Their scrap takes them everywhere from the Negative Zone to the World Between Worlds (the current location of the soon-returning Fantastic Four), from the recently-reborn Ultimate Marvel Universe to Duckworld, Howard the Duck's original reality.

But then it takes them to the most dangerous part of the multiverse imaginable: The dreaded "[REDACTED]".

Honestly, which is weirder: Superman and Wonder Woman in a Marvel comic or a fidget spinner reference in this, the year of our Lord 2018? Image: Carlos Villa, Roberto Poggi, Chris O'Halloran and Clayton Cowles (Marvel Comics)

That realm looks, of course, very familiar, and features some uncannily dressed heroes who are not too pleased at Lockjaw and Annihilus' intrusion.

It's all very cute - but we started with a mere arm of Shazam, and now we have the lower halves of Wonder Woman and Superman in the pages of Marvel Comics.
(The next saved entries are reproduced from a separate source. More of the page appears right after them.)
Simulation summary

When P substituting for Ge in SnGe (space group P-3m1) (1 in 18) is calculated with DFT (r2SCAN), the unit cell dimension a is 4.326 angstrom, the lattice constant c is 7.161 angstrom, the mean distance between the dopant and its 4 nearest neighbours is 2.562 angstrom and the relative change in volume per atom is 0.048 %.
DFT results

## Al2Sr3O6 (I4/mmm)
SevenNet-0 (machine-learned potential) results
Voigt–Reuss–Hill shear modulus: 65.42 GPa
E_VRH: 165.5 GPa
elastic modulus C11: 181.6 GPa
elastic modulus C12: 122.0 GPa
elastic modulus C13: 58.00 GPa
elastic modulus C33: 218.9 GPa

## CoGeO3 (R32), spin-paired calculation
DFT (PBEsol) results
DOS within ~0.4 eV of E_F: 0.667 states/eV per atom
energy difference ΔE relative to the calculation started from ferromagnetic (FM) order: 348.5 meV per Co atom

## ZnPtC4N4 (P4_2/mcm), at 3 GPa
r2SCAN0 results
theoretical minimum direct band gap: 6.098 eV

## Mo3Ti2Ta (I4/mmm)
r2SCAN+SOC results
theoretical E_g: 0.00 eV

## FePd2Pt5 (I4/mmm), at 1.5 GPa
DFT (LDA) results
net magnetic moment μ: 0.58 μB per atom

## ReRb2CsO4 (I-42m)
TASK results
remark: doubtful
directionally averaged hole effective mass (harmonic mean): 5.302 m_e

## delafossite LaCuO2 (R-3m), -1.6% biaxial strain in the (10-10) plane
PET-OMat-S (machine-learned potential) results
E(ε) − E(0): 5.784 meV/atom
average in-plane stress (tensile positive): -3.178 GPa

## InHgAs (C2/m), +1.2% uniaxial strain parallel to [001]
DFT (PBEsol) results
remark: doubtful
E(ε) − E(0): 0.723 meV/atom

DFT results

TiO2-II [#60], +2.4% uniaxial strain along [010]
functional: SevenNet-0 (machine-learned potential)
V/N: 10.6 A^3/atom
lab value: unstrained TiO2 (P42/mnm): volume 10.41 Å³/atom (diffraction)

Pb3Sn5Si2 [#8]
functional: optB86b-vdW
remark: doubtful: it includes the strain energy of another functional's geometry
formation enthalpy: 0.22 eV atom⁻¹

Q: What does r2SCAN give for orthorhombic SrY5Mg6 [Immm, No. 71]?
A: The bulk modulus is 39 GPa.

Task: estimate the r2SCAN result for HfNbC2 [R-3m].
Answer: bulk modulus 280 GPa

Task: estimate the r2SCAN result for tetragonal ThAu2Si2 [I4/mmm, No. 139].
Answer: bulk modulus 137 GPa

Q: What does r2SCAN give for ScHfCu2Ge2 [P3m1]?
A: The bulk modulus is 125 GPa.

How much longer until someone from DC makes a full-on appearance somewhere?


    The real question you should be asking is why is superman wearing his cape the wrong way around?

      Very unlikely but maybe it is a really windy day? Over the side or top? :P

    Wait a sec...

    Is that Mortal Kombat's Scorpion (sans mask) in the last panel?

      It's the Ghost Rider from the very first prehistoric Avenger's team

    Eh. Marvel have a long history of including DC's characters/universe in their books.

    Apart from the official crossover books like Superman vs Spider-Man or Batman vs Punisher, as well as the DC/Marvel Amalgam series' and things like the unofficial Aquaman/Sub-Mariner crossover, there's been a lot of "appearances" by DC characters in Marvel stories.

    Clark Kent, especially, has a habit of popping up in Marvel stories going as far back as X-Men #98 in 1976.

    And then there's others, like the speedster "Buried Alien" who first appeared in Quasar #17 back in 1990.

    Also, FYI, both Marvel's & DC's universes are considered to be part of the omniverse:

      And it's not just Marvel and DC who do it, tons of little cameos appear in other companies (Image, Valiant, etc) especially when they do big events and throw a heap of heroes onto a page. When you consider that a lot of the writers and artists have worked for multiple companies it's really not surprising.

      I think when it's done in good spirit it's a fun idea.